The mission of the USC Shoah Foundation Institute is to overcome prejudice, intolerance, and bigotry--and the suffering they cause--through the educational use of the Foundation's visual history testimonies.
The USC Shoah Foundation Institute's Visual History Archive makes available over 52,000 video testimonies of Holocaust survivors.
Steven Spielberg established the nonprofit organization, Survivors of the Shoah Visual History Foundation, in 1994, shortly after the filming of Schindler's List. The original mission of the Foundation was to document the experiences of Holocaust survivors. To this end, the Foundation set out to collect and record the testimonies of 50,000 survivors and other witnesses.

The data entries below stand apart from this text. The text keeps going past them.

Cu 6.255 -0.715 3.13
Cu 2.516 1.442 3.116
Ni 5.012 1.436 3.134
Cu 1.25 3.631 3.141
Cu 3.755 3.608 3.121
Cu 6.263 3.593 3.138
Cu 2.5 5.804 3.148
Cu 5.011 5.806 3.126
Cu 1.268 7.954 3.131
Ni 7.507 1.44 3.157
Ni 4.358 -1.802 5.211
Cu 6.888 -1.799 5.239
Cu 0.632 0.341 5.246
Cu 3.137 0.351 5.216
Cu 5.644 0.363 5.229
Cu 1.864 2.542 5.242
Cu 4.384 2.53 5.224
Cu 6.902 2.514 5.244
Ni 0.626 4.712 5.24
Cu 3.122 4.716 5.236
Cu 5.629 4.716 5.227
Ni 1.879 6.869 5.241
Cu 6.902 -3.251 7.28
Cu 3.125 -1.087 7.269
Cu 5.631 -1.078 7.278
Cu 1.874 1.092 7.29
Cu 4.392 1.08 7.297
Ni 6.91 1.072 7.282
Cu 3.119 3.244 7.291
Cu 5.657 3.243 7.278
Ni 0.605 3.289 7.277
Cu 1.861 5.428 7.266
Cu 4.385 5.428 7.274
Ni 0.626 7.577 7.272
Cu 5.628 -2.51 9.337
Cu 1.887 -0.362 9.323
Ni 4.384 -0.36 9.347
Ni 6.879 -0.356 9.287
Cu 0.631 1.83 9.319
Ni 3.145 1.776 9.347
Cu 5.64 1.786 9.322
Cu 1.874 3.965 9.317
Cu 4.379 3.959 9.325
Cu 6.899 3.984 9.319
Cu 0.627 6.148 9.316
Cu 3.136 6.156 9.339
Ni 3.135 0.342 11.348
Ni 4.369 -1.785 11.379
Cu 6.882 -1.797 11.365
Cu 5.628 0.344 11.365
Cu 0.651 0.357 11.379
Cu 1.897 2.52 11.374
Cu 4.377 2.523 11.374
Cu 6.903 2.535 11.373
Cu 0.623 4.708 11.353
Cu 3.128 4.717 11.383
Cu 5.632 4.714 11.368
Ni 1.896 6.879 11.375

The alloy (54 Cu and 18 Ni atoms, net moment 1.1 μB), relaxed in r2SCAN with the slip held at 50% of its length:
72
Lattice="7.5171 -4.34 0 0 8.68 0 -0.6264 0.3617 12.3292" pbc="T T T"
Cu 6.276 -3.611 1.074
Ni 5.005 -1.451 1.068
Cu 2.516 -1.431 1.056
Ni 1.269 0.732 1.055
Cu 3.752 0.719 1.071
Cu 6.26 0.717 1.086
Cu 0.003 2.884 1.066
Ni 2.494 2.891 1.075
Cu 4.998 2.886 1.078
Cu 1.246 5.067 1.081
Cu 3.757 5.071 1.067
Cu 0.011 7.232 1.076
Cu 5.005 -2.874 3.116
Ni 3.783 -0.721 3.104
Cu 6.265 -0.71 3.117
Cu 0.008 1.436 3.113
Cu 2.517 1.438 3.099
Ni 5.02 1.435 3.12
Cu 1.246 3.629 3.121
Cu 3.755 3.607 3.106
Cu 6.263 3.598 3.123
Ni -0.011 5.784 3.144
Cu 2.499 5.805 3.124
Cu 1.261 7.949 3.11
Ni 3.735 -2.155 5.14
Cu 2.514 -0.018 5.147
Cu 6.262 -2.158 5.171
Cu 5.014 -0.008 5.161
Cu 1.246 2.181 5.167
Cu 3.766 2.162 5.155
Cu 6.267 2.159 5.171
Ni -0.004 4.353 5.167
Cu 2.492 4.359 5.164
Cu 5.005 4.355 5.164
Ni 1.241 6.496 5.152
Cu 0.009 8.666 5.181
Cu 0.617 5.427 7.246
Cu 5.643 -3.25 7.265
Cu 4.386 -1.079 7.26
Ni 6.87 -1.054 7.256
Cu 0.615 1.09 7.279
Cu 3.134 1.081 7.282
Ni 5.658 1.076 7.268
Cu 1.86 3.247 7.272
Cu 4.402 3.241 7.26
Ni 6.89 3.236 7.266
Cu 3.135 5.429 7.25
Cu 1.875 7.593 7.255
Cu 4.374 -2.509 9.321
Cu 6.894 -2.511 9.305
Cu 0.636 -0.363 9.312
Ni 3.131 -0.357 9.332
Ni 5.627 -0.356 9.272
Ni 1.89 1.778 9.333
Cu 4.389 1.787 9.304
Cu 6.893 1.806 9.304
Cu 0.619 3.964 9.3
Cu 3.125 3.959 9.31
Cu 5.646 3.982 9.3
Cu 1.886 6.155 9.322
Cu 5.628 -1.798 11.349
Ni 1.883 0.342 11.333
Cu 6.888 0.367 11.337
Cu 6.914 -3.982 11.363
Ni 3.117 -1.784 11.365
Cu 4.375 0.344 11.351
Cu 0.644 2.52 11.36
Cu 3.124 2.523 11.359
Cu 5.649 2.535 11.359
Cu 1.875 4.717 11.368
Cu 4.38 4.714 11.352
Ni 0.644 6.877 11.358

The alloy (54 Cu and 18 Ni atoms), relaxed in r2SCAN with the slip held at 50% of its length:
72
Lattice="7.5171 -4.34 0 0 8.68 0 0 -0.7233 12.3284" pbc="T T T"
Cu 2.517 -1.431 1.042
Ni 1.269 0.731 1.039
Cu 3.758 5.071 1.049
Cu 6.276 -3.612 1.056
Ni 5.004 -1.449 1.056
Cu 3.752 0.72 1.057
Cu 6.26 0.718 1.073
Cu 0.002 2.884 1.052
Ni 2.492 2.89 1.059
Cu 4.998 2.886 1.061
Cu 1.247 5.067 1.065
Cu 0.011 7.23 1.061
Cu 5.005 -2.873 3.1
Cu 1.261 -0.732 3.096
Ni 3.782 -0.716 3.093
Cu 6.266 -0.708 3.105
Cu 0.007 1.436 3.098
Cu 2.514 1.438 3.083
Ni 5.018 1.436 3.105
Ni 7.511 1.442 3.134
Cu 1.247 3.627 3.105
Cu 3.754 3.608 3.087
Cu 6.262 3.596 3.105
Cu 2.502 5.805 3.108
Ni 3.737 -2.153 5.126
Cu 2.507 -0.014 5.137
Cu 5.01 -0.005 5.142
Cu 6.275 2.15 5.15
Cu 3.761 2.167 5.135
Cu 2.498 4.362 5.146
Cu 5.005 4.355 5.141
Ni 1.245 6.5 5.141
Cu 6.263 -2.161 5.155
Cu 0.007 -0.019 5.162
Cu 1.241 2.183 5.153
Ni 0 4.346 5.161
Cu 6.275 -3.61 7.204
Cu 2.496 -1.451 7.186
Cu 5.003 -1.447 7.196
Ni 7.5 -1.421 7.193
Cu 1.253 0.729 7.21
Cu 3.763 0.718 7.208
Ni 6.277 0.708 7.187
Cu 2.497 2.894 7.191
Cu 5.028 2.882 7.184
Cu 1.235 5.066 7.18
Cu 3.759 5.074 7.184
Ni 0 7.214 7.18
Ni 3.759 -1.44 9.313
Ni 6.255 -1.431 9.263
Cu 0.001 0.735 9.298
Ni 2.512 0.69 9.317
Cu 5.014 0.703 9.289
Cu 1.245 2.877 9.283
Cu 3.753 2.869 9.29
Cu 6.271 2.895 9.278
Cu 0.006 5.062 9.283
Cu 2.513 5.069 9.305
Cu 5.002 5.088 9.304
Cu 1.261 7.238 9.289
Cu 6.253 -2.88 11.335
Ni 2.509 -0.744 11.317
Cu 5 -0.739 11.339
Cu 7.515 -0.716 11.324
Cu 1.269 1.434 11.346
Cu 3.749 1.438 11.343
Cu 6.276 1.45 11.339
Cu 5.006 3.628 11.336
Ni 1.273 5.793 11.341
Ni 3.746 5.812 11.347
Cu 0.023 7.949 11.345
Cu 2.502 3.63 11.35

The alloy (54 Cu and 18 Ni atoms), relaxed in r2SCAN with the slip held at 50% of its length:
72
Lattice="7.5171 -4.34 0 0 8.68 0 0.6264 0.3617 12.3281" pbc="T T T"
Cu 7.518 -1.455 1.032
Ni 5.005 -1.448 1.037
Ni 1.269 0.732 1.029
Cu 3.751 0.718 1.037
Ni 2.492 2.886 1.044
Cu 4.998 2.884 1.042
Cu 7.53 2.891 1.045
Cu 3.758 5.07 1.04
Cu 6.275 5.07 1.039
Cu 2.52 7.249 1.035
Cu 6.259 0.719 1.052
Cu 1.248 5.068 1.055
Cu 7.523 -2.903 3.081
Ni 3.783 -0.717 3.079
Cu 6.265 -0.707 3.086
Cu 2.515 1.436 3.069
Ni 5.016 1.436 3.086
Ni 7.511 1.444 3.117
Cu 1.246 3.626 3.09
Cu 3.754 3.606 3.071
Cu 6.262 3.596 3.085
Cu 2.503 5.805 3.097
Cu 5.005 5.808 3.084
Cu 1.261 7.947 3.082
Cu 6.261 -2.16 5.137
Cu 2.507 -0.016 5.122
Cu 5.01 -0.003 5.127
Ni 7.518 0.01 5.139
Cu 1.241 2.182 5.138
Cu 3.76 2.168 5.123
Cu 6.274 2.152 5.131
Cu 7.524 4.321 5.141
Cu 2.497 4.359 5.132
Cu 5.004 4.354 5.125
Ni 1.247 6.499 5.129
Ni 3.737 6.525 5.116
Cu 5.003 -1.44 7.179
Ni 7.496 -1.415 7.164
Cu 1.249 0.73 7.191
Cu 3.763 0.715 7.196
Ni 6.281 0.71 7.168
Cu 2.495 2.884 7.185
Cu 5.031 2.881 7.173
Ni 7.517 2.878 7.162
Cu 1.237 5.067 7.164
Cu 3.759 5.068 7.171
Cu 6.276 5.068 7.179
Cu 2.497 7.231 7.174
Cu 7.529 -2.876 9.216
Ni 6.251 -0.723 9.175
Ni 2.526 1.427 9.248
Cu 5.006 1.423 9.216
Cu 7.505 1.442 9.2
Cu 1.241 3.601 9.211
Cu 3.751 3.607 9.224
Cu 6.271 3.618 9.213
Cu 2.508 5.792 9.24
Cu 5.011 5.811 9.239
Cu 1.264 7.955 9.229
Ni 3.763 -0.721 9.264
Ni 4.368 -1.79 11.335
Cu 6.867 -1.797 11.305
Ni 3.121 0.342 11.302
Cu 5.621 0.339 11.31
Cu 0.65 0.364 11.33
Cu 1.887 2.52 11.325
Cu 4.375 2.517 11.323
Cu 6.913 2.537 11.321
Cu 0.636 4.719 11.312
Cu 3.134 4.71 11.343
Cu 5.633 4.708 11.323
Ni 1.916 6.886 11.333

The alloy (54 Cu and 18 Ni atoms), relaxed in r2SCAN with the slip held at 50% of its length:
72
Lattice="7.5169 -4.3399 0 0 8.6797 0 -0.6264 0.3617 12.3297" pbc="T T T"
Cu 4.38 -1.092 1.149
Cu 5.627 -3.245 1.176
Cu 6.905 -1.074 1.171
Cu 0.641 1.081 1.178
Cu 3.125 1.076 1.178
Cu 5.647 1.081 1.15
Cu 6.897 3.241 1.152
Ni 1.877 3.265 1.191
Cu 4.364 3.253 1.185
Ni 0.642 5.429 1.185
Cu 3.116 5.425 1.176
Ni 1.876 7.567 1.19
Cu 6.875 -2.529 3.222
Cu 3.133 -0.38 3.217
Cu 5.616 -0.366 3.228
Cu 1.884 1.828 3.224
Cu 4.376 1.811 3.241
Cu 6.903 1.804 3.215
Cu 0.635 3.992 3.211
Ni 3.122 3.991 3.224
Cu 5.622 3.983 3.215
Ni 1.89 6.141 3.211
Ni 4.358 6.128 3.216
Cu 0.638 8.303 3.215
Ni 0.648 6.865 5.24
Cu 3.135 -1.797 5.253
Cu 5.627 -1.799 5.265
Cu 1.894 0.374 5.269
Ni 4.375 0.39 5.289
Cu 6.877 0.368 5.287
Cu 0.621 2.541 5.276
Ni 3.129 2.535 5.259
Cu 5.642 2.517 5.27
Cu 1.881 4.708 5.25
Cu 4.376 4.695 5.255
Cu 6.903 4.686 5.26
Cu 5.645 -3.243 7.31
Cu 1.884 -1.082 7.311
Cu 4.399 -1.057 7.311
Ni 6.888 -1.064 7.339
Cu 0.631 1.089 7.313
Ni 3.147 1.096 7.285
Ni 5.628 1.061 7.317
Cu 4.381 3.241 7.301
Cu 6.891 3.233 7.296
Cu 1.875 3.25 7.305
Cu 0.625 5.425 7.313
Cu 3.131 5.433 7.321
Ni 5.662 -0.354 9.343
Cu 1.885 1.811 9.348
Cu 4.396 1.788 9.343
Ni 0.627 3.988 9.347
Cu 4.375 -2.517 9.363
Cu 6.896 -2.507 9.353
Cu 3.141 -0.367 9.357
Cu 6.898 1.796 9.358
Cu 3.119 3.982 9.36
Cu 5.638 3.971 9.358
Ni 1.877 6.137 9.374
Cu 0.634 8.306 9.361
Cu 6.893 -3.978 11.402
Cu 5.617 -1.791 11.395
Cu 1.896 0.346 11.419
Ni 4.388 0.353 11.379
Cu 6.876 0.368 11.399
Cu 0.633 2.544 11.407
Cu 3.155 2.516 11.405
Ni 5.631 2.52 11.389
Cu 1.867 4.704 11.407
Cu 4.385 4.701 11.406
Cu 0.62 6.869 11.421
Ni 3.115 6.872 11.388

The alloy (54 Cu and 18 Ni atoms), relaxed in r2SCAN with the slip held at 50% of its length:
72
Lattice="7.5169 -4.3399 0 0 8.6797 0 0 -0.7233 12.3293" pbc="T T T"
Cu 6.256 -3.611 1.119
Ni 2.503 -1.474 1.092
Cu 4.993 -1.445 1.077
Cu 1.265 0.719 1.105
Cu 3.759 0.723 1.102
Cu 6.268 0.721 1.085
Cu 0.012 2.902 1.101
Ni 2.509 2.902 1.118
Cu 5.004 2.894 1.108
Ni 1.265 5.055 1.126
Cu 3.741 5.063 1.11
Cu 0.006 7.218 1.091
Cu 7.505 -3.619 3.211
Cu 3.76 -1.462 3.195
Cu 6.244 -1.455 3.211
Cu 2.509 0.739 3.206
Cu 5 0.728 3.221
Cu 1.26 2.912 3.196
Ni 3.75 2.917 3.202
Cu 6.249 2.898 3.199
Ni 4.987 5.037 3.209
Cu 0.008 5.062 3.204
Ni 2.514 5.055 3.199
Cu 1.265 7.215 3.191
Ni 3.754 1.452 5.238
Cu 2.508 3.625 5.236
Cu 5.003 3.608 5.243
Ni 1.274 5.782 5.23
Cu 3.762 5.798 5.239
Cu 0.012 7.939 5.245
Cu 6.256 -2.885 5.254
Cu 2.522 -0.713 5.25
Ni 5.002 -0.698 5.271
Cu 7.503 -0.717 5.275
Cu 6.266 1.431 5.255
Cu 1.248 1.458 5.259
Cu 5.026 -2.142 7.295
Cu 1.258 0.004 7.294
Ni 3.775 0.01 7.267
Ni 6.254 -0.024 7.302
Cu 7.515 2.149 7.282
Ni 0 2.191 7.324
Cu 2.501 2.165 7.288
Cu 5.006 2.154 7.287
Cu 1.252 4.341 7.299
Cu 3.757 4.348 7.307
Cu 6.272 4.351 7.294
Cu 2.511 6.513 7.296
Cu 3.769 -1.452 9.344
Ni 6.289 -1.439 9.327
Cu 0.005 0.747 9.335
Cu 2.513 0.724 9.33
Cu 5.022 0.703 9.333
Ni 1.253 2.904 9.331
Cu 3.745 2.897 9.344
Cu 6.261 2.887 9.346
Cu 0.006 5.052 9.34
Cu 5.002 5.078 9.346
Cu 1.259 7.222 9.343
Ni 2.505 5.052 9.362
Cu 6.248 -2.878 11.376
Cu 2.525 -0.74 11.397
Ni 5.02 -0.729 11.365
Cu 7.508 -0.718 11.373
Cu 3.771 1.437 11.393
Ni 6.252 1.441 11.38
Cu 1.263 1.453 11.383
Cu 2.496 3.616 11.394
Cu 5.007 3.623 11.391
Cu 7.512 3.616 11.385
Cu 1.252 5.776 11.399
Ni 3.74 5.79 11.38

The alloy (54 Cu and 18 Ni atoms), relaxed in r2SCAN with the slip held at 50% of its length:
72
Lattice="7.5169 -4.3399 0 0 8.6797 0 0.6264 0.3617 12.3269" pbc="T T T"
Cu 4.995 -1.449 1.069
Cu 7.535 -1.435 1.093
Cu 1.268 0.721 1.089
Cu 3.757 0.714 1.085
Cu 6.269 0.72 1.074
Ni 2.51 2.904 1.102
Cu 4.998 2.891 1.094
Cu 7.517 2.881 1.075
Ni 1.266 5.065 1.103
Cu 3.739 5.064 1.089
Cu 6.26 5.071 1.094
Ni 2.499 7.201 1.083
Cu 7.497 -2.893 3.141
Cu 3.739 -0.742 3.122
Cu 7.529 1.434 3.135
Cu 2.515 1.47 3.135
Cu 1.271 3.633 3.132
Ni 3.764 3.636 3.14
Cu 6.247 3.617 3.133
Ni 2.522 5.788 3.118
Ni 4.98 5.766 3.12
Cu 1.259 7.943 3.123
Cu 6.236 -0.733 3.152
Cu 5.012 1.449 3.156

To date, the Foundation has gathered nearly 52,000 testimonies, in 32 languages, and from 56 different countries. The Foundation is interested in making these testimonies available to the public for educational purposes, in an effort to overcome prejudice, intolerance, and bigotry.
A project of this scale, would, of course, take many years to complete. In 2003, the Shoah Foundation completed the indexing of one half of the Foundation's archive. In this same year, they launched an interactive website to provide access and educational resources to people worldwide.
Thanks in part to a one million dollar grant from the Andrew W. Mellon Foundation, the Shoah Foundation was able to partner with US universities to provide access to the archive via Internet 2.